**Exercise tasks:**
**a.** Why does setting the public 'level' attribute of a logging.Logger object lead to inconsistent results from Python 3.7 on, according to the issue tracker page? Answer in one or two sentences.
**b.** Which method does Vinay Sajip say the documentation has always been clear should be used, in the issue tracker page?

**Extract:**
——————————

This issue tracker has been migrated to GitHub, and is currently read-only.
For more information, see the GitHub FAQs in the Python's Developer Guide.

classification
Title: Setting logger.level directly has no effect due to caching in 3.7+
Type: behavior Stage: patch review
Components: Library (Lib) Versions: Python 3.8, Python 3.7
process
Status: open Resolution:
Dependencies: Superseder:
Assigned To: Nosy List: doughellmann, vinay.sajip, vstinner, zaneb
Priority: normal Keywords: patch

Created on 2019-08-14 19:46 by zaneb, last changed 2022-04-11 14:59 by admin.

Pull Requests
URL Status Linked Edit
PR 15286 closed zaneb, 2019-08-14 19:55
Messages (9)
msg349741 - (view) Author: Zane Bitter (zaneb) * Date: 2019-08-14 19:46
This is a related issue to bug 34269, in the sense that it is also due to the caching added by the fix for bug 30962.

In this case, the bug is triggered by setting the public 'level' attribute of a logging.Logger object, instead of calling the setLevel() method. Although this was probably never a good idea, prior to Python3.7 it worked as expected. Now it renders the level out of sync with the cache, leading to inconsistent results that are hard to debug.

An example in the wild: https://review.opendev.org/676450
msg351400 - (view) Author: Vinay Sajip (vinay.sajip) * (Python committer) Date: 2019-09-09 10:02
That code in the wild that sets the level attribute directly is wrong and should be changed, right? The documentation has always been clear that setLevel() should be used. If we now take steps to support setting the level via attribute, isn't that encouraging bypassing the documented APIs? I'm not sure such misuse is widespread.

——————————

**Dataset extract:**
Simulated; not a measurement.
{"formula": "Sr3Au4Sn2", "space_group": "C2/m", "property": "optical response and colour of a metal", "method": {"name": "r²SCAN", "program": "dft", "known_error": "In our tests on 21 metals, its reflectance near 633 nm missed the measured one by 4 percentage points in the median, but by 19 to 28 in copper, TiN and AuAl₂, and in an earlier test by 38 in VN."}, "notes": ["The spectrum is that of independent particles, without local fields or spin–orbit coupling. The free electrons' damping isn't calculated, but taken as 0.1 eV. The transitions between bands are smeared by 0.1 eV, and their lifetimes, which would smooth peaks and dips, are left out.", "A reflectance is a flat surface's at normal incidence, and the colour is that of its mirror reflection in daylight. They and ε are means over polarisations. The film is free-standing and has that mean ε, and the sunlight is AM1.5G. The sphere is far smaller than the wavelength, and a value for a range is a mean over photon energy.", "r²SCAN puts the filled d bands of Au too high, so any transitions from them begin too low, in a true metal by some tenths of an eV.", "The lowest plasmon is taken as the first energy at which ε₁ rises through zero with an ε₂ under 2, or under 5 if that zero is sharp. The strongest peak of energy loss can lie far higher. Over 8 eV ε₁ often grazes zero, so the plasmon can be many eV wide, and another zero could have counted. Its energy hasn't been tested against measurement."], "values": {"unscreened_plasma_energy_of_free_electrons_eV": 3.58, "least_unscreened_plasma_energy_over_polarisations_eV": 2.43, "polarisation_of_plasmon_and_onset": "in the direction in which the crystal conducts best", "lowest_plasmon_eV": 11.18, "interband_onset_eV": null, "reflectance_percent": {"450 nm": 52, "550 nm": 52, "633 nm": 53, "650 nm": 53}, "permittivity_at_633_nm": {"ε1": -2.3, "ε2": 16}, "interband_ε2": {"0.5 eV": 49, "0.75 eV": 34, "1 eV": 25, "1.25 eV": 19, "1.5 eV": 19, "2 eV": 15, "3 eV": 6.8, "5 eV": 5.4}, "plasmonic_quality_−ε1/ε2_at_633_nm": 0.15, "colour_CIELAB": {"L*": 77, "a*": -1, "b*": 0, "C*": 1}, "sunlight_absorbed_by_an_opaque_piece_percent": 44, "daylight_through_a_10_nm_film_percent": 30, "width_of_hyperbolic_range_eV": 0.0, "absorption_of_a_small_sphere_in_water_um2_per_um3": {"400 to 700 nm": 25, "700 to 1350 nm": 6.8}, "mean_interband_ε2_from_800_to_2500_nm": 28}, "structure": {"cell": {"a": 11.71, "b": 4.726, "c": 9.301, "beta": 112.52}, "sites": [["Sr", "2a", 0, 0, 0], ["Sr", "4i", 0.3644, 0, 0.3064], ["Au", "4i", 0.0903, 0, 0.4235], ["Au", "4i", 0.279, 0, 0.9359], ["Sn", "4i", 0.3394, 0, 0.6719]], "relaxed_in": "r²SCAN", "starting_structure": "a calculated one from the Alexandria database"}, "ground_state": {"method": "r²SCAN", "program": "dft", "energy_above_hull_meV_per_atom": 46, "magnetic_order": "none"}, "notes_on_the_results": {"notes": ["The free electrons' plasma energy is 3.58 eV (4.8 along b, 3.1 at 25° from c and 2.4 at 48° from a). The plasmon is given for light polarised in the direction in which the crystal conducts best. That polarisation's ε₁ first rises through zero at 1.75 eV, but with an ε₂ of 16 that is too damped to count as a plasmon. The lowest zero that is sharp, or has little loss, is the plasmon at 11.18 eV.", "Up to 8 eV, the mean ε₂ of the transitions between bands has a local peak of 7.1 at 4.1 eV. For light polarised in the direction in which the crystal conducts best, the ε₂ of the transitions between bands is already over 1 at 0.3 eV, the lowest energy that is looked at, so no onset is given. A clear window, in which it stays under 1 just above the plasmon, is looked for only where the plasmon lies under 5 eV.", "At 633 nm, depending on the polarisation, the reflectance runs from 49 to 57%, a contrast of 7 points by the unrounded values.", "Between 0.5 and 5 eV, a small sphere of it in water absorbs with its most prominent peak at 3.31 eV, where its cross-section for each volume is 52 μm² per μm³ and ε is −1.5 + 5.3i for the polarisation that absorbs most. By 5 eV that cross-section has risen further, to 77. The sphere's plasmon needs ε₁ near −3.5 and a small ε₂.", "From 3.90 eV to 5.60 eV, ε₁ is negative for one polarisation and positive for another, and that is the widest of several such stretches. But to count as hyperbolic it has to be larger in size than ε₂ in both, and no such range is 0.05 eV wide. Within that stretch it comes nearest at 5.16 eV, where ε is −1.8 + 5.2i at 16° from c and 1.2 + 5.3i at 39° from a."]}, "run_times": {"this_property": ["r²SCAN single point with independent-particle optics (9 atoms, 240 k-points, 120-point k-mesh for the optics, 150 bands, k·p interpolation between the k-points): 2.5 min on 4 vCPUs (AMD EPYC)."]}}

——————————

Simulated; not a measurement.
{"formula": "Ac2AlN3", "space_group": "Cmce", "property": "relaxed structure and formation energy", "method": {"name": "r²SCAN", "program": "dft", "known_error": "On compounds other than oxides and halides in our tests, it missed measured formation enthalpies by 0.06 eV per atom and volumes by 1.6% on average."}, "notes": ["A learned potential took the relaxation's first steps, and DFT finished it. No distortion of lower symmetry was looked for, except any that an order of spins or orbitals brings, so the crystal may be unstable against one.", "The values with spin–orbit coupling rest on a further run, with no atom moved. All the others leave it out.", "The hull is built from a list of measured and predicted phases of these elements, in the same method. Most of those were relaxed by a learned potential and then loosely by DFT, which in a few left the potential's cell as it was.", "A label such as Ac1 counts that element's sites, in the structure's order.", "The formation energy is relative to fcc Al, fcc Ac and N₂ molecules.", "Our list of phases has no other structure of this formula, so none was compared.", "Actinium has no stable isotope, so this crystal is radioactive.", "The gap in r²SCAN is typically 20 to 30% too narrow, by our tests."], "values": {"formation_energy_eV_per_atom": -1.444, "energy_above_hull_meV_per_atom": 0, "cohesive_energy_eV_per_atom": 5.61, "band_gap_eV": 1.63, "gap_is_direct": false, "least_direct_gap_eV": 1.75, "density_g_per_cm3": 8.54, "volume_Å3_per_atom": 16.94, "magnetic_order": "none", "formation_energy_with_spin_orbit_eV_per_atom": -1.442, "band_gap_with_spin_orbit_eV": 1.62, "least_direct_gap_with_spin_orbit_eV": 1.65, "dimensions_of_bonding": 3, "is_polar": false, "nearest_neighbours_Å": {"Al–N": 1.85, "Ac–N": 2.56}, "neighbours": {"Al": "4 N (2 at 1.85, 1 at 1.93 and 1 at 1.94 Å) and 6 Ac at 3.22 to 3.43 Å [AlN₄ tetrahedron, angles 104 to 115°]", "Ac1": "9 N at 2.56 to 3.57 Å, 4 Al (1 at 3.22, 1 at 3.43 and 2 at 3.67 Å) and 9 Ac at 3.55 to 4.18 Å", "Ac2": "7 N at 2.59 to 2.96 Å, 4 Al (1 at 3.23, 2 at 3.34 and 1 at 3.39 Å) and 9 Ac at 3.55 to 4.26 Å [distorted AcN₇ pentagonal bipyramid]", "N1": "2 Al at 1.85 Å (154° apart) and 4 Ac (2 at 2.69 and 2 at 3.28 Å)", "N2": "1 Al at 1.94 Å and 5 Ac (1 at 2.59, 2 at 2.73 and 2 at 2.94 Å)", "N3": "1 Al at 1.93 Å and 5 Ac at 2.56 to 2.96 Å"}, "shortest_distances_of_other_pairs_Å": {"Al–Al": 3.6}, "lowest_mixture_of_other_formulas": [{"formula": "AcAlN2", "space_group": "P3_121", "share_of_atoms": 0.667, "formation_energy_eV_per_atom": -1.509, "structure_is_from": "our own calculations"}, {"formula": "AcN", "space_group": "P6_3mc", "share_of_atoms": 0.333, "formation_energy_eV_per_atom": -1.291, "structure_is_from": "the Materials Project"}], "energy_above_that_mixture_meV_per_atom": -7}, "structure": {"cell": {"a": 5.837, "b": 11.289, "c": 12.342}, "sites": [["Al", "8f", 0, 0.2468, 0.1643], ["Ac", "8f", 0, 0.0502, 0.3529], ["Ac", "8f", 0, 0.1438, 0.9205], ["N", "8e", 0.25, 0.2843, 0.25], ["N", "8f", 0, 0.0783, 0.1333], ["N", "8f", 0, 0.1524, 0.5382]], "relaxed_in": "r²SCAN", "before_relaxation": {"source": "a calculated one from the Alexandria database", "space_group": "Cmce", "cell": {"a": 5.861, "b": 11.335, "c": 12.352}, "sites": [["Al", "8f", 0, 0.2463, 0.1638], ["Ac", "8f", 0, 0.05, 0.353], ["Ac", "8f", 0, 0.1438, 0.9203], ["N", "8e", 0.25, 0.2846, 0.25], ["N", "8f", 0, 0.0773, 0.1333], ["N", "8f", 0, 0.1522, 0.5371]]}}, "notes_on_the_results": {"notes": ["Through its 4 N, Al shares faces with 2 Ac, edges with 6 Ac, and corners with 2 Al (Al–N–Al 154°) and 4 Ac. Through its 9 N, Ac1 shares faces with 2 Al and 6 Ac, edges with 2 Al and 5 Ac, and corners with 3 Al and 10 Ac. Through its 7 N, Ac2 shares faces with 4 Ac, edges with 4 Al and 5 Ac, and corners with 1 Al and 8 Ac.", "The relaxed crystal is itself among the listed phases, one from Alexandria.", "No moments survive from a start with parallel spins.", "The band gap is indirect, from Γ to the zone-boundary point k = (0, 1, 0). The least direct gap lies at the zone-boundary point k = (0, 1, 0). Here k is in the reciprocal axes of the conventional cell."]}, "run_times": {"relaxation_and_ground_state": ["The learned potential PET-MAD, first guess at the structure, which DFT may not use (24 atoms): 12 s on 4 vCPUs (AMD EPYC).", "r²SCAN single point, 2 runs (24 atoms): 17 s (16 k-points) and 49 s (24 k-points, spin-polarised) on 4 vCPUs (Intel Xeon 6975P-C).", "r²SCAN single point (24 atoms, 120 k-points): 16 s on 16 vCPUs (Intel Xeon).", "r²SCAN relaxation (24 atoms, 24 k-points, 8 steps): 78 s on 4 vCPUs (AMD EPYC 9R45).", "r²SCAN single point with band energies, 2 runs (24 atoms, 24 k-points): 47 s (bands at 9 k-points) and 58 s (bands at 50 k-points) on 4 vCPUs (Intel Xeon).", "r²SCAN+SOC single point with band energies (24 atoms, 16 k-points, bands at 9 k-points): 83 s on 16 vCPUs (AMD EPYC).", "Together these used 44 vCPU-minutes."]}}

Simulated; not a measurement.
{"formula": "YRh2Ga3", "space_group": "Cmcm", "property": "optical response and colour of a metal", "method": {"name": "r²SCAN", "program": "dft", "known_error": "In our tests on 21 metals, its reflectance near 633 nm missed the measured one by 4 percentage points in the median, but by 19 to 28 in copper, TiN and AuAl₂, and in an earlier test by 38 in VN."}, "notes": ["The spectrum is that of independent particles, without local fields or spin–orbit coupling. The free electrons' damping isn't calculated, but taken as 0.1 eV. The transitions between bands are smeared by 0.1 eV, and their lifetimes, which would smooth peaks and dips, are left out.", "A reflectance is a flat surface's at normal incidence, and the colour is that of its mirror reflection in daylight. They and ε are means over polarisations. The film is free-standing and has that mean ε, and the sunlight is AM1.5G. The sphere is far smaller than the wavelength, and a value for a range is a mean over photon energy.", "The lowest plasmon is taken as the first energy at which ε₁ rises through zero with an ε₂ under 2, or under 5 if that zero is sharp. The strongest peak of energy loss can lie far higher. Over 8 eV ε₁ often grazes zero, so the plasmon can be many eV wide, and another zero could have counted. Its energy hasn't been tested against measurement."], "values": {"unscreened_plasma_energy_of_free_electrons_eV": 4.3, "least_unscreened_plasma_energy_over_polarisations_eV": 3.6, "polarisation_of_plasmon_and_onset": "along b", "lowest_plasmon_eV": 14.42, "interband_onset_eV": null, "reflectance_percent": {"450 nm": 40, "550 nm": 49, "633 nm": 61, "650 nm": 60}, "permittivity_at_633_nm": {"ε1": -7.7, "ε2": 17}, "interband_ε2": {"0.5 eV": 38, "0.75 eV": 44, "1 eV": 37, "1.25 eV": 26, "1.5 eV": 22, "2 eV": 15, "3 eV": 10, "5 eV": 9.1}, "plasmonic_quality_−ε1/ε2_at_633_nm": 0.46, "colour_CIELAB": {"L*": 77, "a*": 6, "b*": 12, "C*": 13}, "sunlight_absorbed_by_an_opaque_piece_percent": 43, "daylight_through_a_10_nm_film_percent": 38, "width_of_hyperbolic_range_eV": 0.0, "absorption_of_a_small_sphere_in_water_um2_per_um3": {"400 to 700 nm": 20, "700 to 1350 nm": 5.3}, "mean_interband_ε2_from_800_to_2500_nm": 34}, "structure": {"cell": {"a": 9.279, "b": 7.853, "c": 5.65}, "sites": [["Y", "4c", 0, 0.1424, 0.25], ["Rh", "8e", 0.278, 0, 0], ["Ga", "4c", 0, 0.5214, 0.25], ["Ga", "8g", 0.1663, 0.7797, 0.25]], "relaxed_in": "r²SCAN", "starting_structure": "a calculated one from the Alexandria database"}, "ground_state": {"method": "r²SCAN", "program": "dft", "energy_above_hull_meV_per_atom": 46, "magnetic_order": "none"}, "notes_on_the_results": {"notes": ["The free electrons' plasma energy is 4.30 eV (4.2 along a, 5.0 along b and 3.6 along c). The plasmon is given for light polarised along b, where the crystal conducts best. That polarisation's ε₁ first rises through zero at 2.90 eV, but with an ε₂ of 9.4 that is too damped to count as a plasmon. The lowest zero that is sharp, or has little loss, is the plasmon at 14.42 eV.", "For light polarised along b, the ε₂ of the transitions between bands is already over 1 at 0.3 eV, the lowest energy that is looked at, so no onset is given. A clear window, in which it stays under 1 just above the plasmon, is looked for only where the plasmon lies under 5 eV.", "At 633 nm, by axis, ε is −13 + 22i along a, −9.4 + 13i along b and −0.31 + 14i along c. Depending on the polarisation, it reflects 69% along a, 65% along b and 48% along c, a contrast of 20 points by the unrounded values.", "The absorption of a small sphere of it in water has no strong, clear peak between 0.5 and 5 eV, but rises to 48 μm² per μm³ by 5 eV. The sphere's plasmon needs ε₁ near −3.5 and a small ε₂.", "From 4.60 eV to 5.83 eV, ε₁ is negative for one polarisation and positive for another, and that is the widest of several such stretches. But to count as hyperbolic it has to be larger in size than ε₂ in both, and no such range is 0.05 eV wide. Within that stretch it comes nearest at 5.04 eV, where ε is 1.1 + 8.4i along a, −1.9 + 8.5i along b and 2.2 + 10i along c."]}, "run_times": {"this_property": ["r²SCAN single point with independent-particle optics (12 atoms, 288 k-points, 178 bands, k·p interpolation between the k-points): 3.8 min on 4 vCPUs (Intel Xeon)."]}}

——————————

**Task-by-task results:**
**a.** Setting the attribute directly, instead of calling setLevel(), puts the level out of sync with the cache that was added by the fix for bug 30962. This leads to inconsistent results that are hard to debug.

**b.** setLevel()